In San Jose, the City Council has the ultimate decision making authority in approving or rejecting major development projects but before any major project comes to the Council for a vote, several city departments and agencies review development proposals and create opportunities for people in our community to provide their input.
The process starts when a developer files a formal application with the Department of Planning, Building and Code Enforcement (DPBCE). The DPBCE, other city departments (which may include Police, Fire, Public Works or Transportation) and outside agencies like Caltrans, the Valley Transportation Authority and the Santa Clara Valley Water District are responsible for reviewing the project application to ensure that it complies with health and safety standards.

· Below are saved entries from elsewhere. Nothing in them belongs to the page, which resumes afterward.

WMoSe2Te2 (space group #187), biaxially strained by +2.4% in the (0001) plane, cell otherwise fixed | GGA-PBE (remark: doubtful: it includes the strain energy of another functional's geometry) | strain-induced change in total energy -23.00 meV/atom
NaSrP (space group #189), ε_biax = -0.5% in the (0001) plane | PET-MAD-S 1.6 (machine-learned potential) | strain-induced change in total energy 0.332 meV/atom | mean in-plane normal stress in the tension-positive convention -0.423 GPa
Cs4HfSnCl12 (space group R-3m), +3% biaxial strain in the (10-10) plane, other dimensions held | PET-OMat-S (machine-learned potential) | strain-induced change in total energy 3.415 meV/atom | mean in-plane normal stress in the tension-positive convention 0.483 GPa
GaS (gallium(II) sulfide) (space group #187), ε_biax = +3% in the (0001) plane | LDA | strain-induced change in total energy 15.34 meV/atom | mean in-plane normal stress in the tension-positive convention 3.924 GPa
α-quartz silica (space group #152), +2% axial strain along [0001] at fixed cross-section | BKS (force field) | strain-induced change in total energy 1.640 meV/atom | uniaxial tensile stress (negative in compression) 2.021 GPa
Sn2GeSiO8 (space group P2/m), +4.5% biaxial strain in the (001) plane, other dimensions held | revPBE+D3(BJ) | strain-induced change in total energy 56.87 meV/atom | mean in-plane normal stress in the tension-positive convention 17.30 GPa
GeSi2O6 (space group #21), ε_biax = -0.75% in the (001) plane | SevenNet-0 (machine-learned potential) | strain-induced change in total energy 0.617 meV/atom | mean in-plane normal stress in the tension-positive convention -0.883 GPa
stannite Cu2CdSnSe4 (space group I-42m), +1% biaxial strain in the (001) plane | GGA-PBE | strain-induced change in total energy 0.544 meV/atom
Ge2SiC (space group #115), ε_biax = -2% in the (100) plane | PET-MAD-S 1.6 (machine-learned potential) | strain-induced change in total energy 9.953 meV/atom | mean in-plane normal stress in the tension-positive convention -4.958 GPa
ZnSnF6 (zinc hexafluorostannate) (space group #6), ε_biax = -3% in the (100) plane | GGA-PBE | strain-induced change in total energy 9.725 meV/atom | mean in-plane normal stress in the tension-positive convention -3.755 GPa
Bi2SbTe3 (space group #156), ε_biax = -1% in the (0001) plane | PET-OMAD-S+D3(BJ) (machine-learned potential) | strain-induced change in total energy 0.748 meV/atom | mean in-plane normal stress in the tension-positive convention -0.399 GPa
Ge5Si3 (space group P3m1), +1% biaxial strain in the (0001) plane | LDA | strain-induced change in total energy 2.582 meV/atom | mean in-plane normal stress in the tension-positive convention 1.947 GPa
GeSiO4 (space group #82), ε_biax = +2.4% in the (110) plane | PET-OMat-S (machine-learned potential) | strain-induced change in total energy 4.286 meV/atom | mean in-plane normal stress in the tension-positive convention 1.738 GPa
Cs2FCl (space group R-3m), +2.4% biaxial strain in the (0001) plane, other dimensions held | SevenNet-0 (machine-learned potential) | strain-induced change in total energy 4.926 meV/atom | mean in-plane normal stress in the tension-positive convention 0.882 GPa
MgMnOS (space group #8), uniaxially strained by +3.6% along [100] | CHGNet 0.3.0 (machine-learned potential) | strain-induced change in total energy 3.308 meV/atom | uniaxial tensile stress (negative in compression) 2.068 GPa
TaW2N3 (space group #155), biaxially strained by +3% in the (0001) plane, cell otherwise fixed | MACE-MPA-0 (machine-learned potential) | strain-induced change in total energy 47.51 meV/atom | mean in-plane normal stress in the tension-positive convention 21.06 GPa
L12 AuCu3, ε_biax = +1.6% in the (001) plane | EAM (force field) | strain-induced change in total energy 2.904 meV/atom | mean in-plane normal stress in the tension-positive convention 2.111 GPa
tetragonal copper(I) iodide, +2% axial strain along [110] at fixed cross-section | optB88-vdW | strain-induced change in total energy 0.707 meV/atom | uniaxial tensile stress (negative in compression) 0.489 GPa
Al6P5N (space group #157), ε_biax = -1.2% in the (0001) plane | GFN1-xTB (tight binding) | strain-induced change in total energy 2.868 meV/atom | mean in-plane normal stress in the tension-positive convention -1.983 GPa
In3GaTe4 (space group #97), ε_biax = +3% in the (110) plane | r²SCAN | strain-induced change in total energy 9.190 meV/atom | mean in-plane normal stress in the tension-positive convention 1.468 GPa
CdZnSn2O6 (space group R3), +0.75% biaxial strain in the (10-10) plane | SevenNet-l3i5 (machine-learned potential) | strain-induced change in total energy 0.769 meV/atom | mean in-plane normal stress in the tension-positive convention 1.270 GPa
SrAu5 (space group P6/mmm), -1.5% uniaxial strain along [0001] | LDA (remark: doubtful) | strain-induced change in total energy 2.926 meV/atom
CuAu-ordered GaAlN2, ε_biax = -1.5% in the (110) plane | PBE+D3(BJ) | strain-induced change in total energy 4.219 meV/atom | mean in-plane normal stress in the tension-positive convention -4.065 GPa
Ru2CoNiAl4 (space group #65), ε_biax = -1% in the (001) plane | MACE-MPA-0 (machine-learned potential) | strain-induced change in total energy 2.798 meV/atom | mean in-plane normal stress in the tension-positive convention -3.525 GPa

The next step in the review process is an Environmental Review. The California Environmental Quality Act (CEQA) requires developer to disclose the potential environmental impacts that could result from the construction of a project. An initial study is prepared to determine whether or not the project would have significant environmental impacts that could not be reduced by making changes in the project to mitigate the environmental impact. If the initial study determines that the project may have a significant effect on the environment, an Environmental Impact Report (EIR) must be prepared.
Before the final approval of any planning application there is a public comment period during which members of the public can express their opinions about the project and its potential environmental impact.
While the CEQA process is designed to bring forward potential environmental impacts of new development project, the ultimate decision about whether a project is approved lies with the City Council. Even if there are significant adverse environmental impacts created by a project, the City Council may adopt a “statement of overriding considerations” if it believes that the economic or other benefits outweigh the negative impacts.
Director’s Public Hearing
Once the environmental review process is completed, the Director of Planning, Building, and Code Enforcement will hold a public hearing to give the public an opportunity to learn about the project, provide input, and raise concerns. Generally, notices for the public hearing are sent to all property owners and residents within 500 feet of the project site. After hearing from the community at the public meeting the Director of DPBCE will make a decision to approve or reject the application.
For some major permits, the entire Planning Commission will hold a public hearing to provide members of the community an additional opportunity to voice their opinions before voting to approve the application. The Planning Commission meets on the second and fourth Wednesday of each month and its meetings are open to the public and streamed live on its website.
City Council Hearing
For projects that involve rezoning or general plan amendments, the City Council has the ultimate responsibility of approving permit applications. Before voting on the application, the City Council will hold a public hearing to hear questions or concerns from residents. The City Council has the authority to approve a project, approve the project with conditions of approval, or deny the project altogether.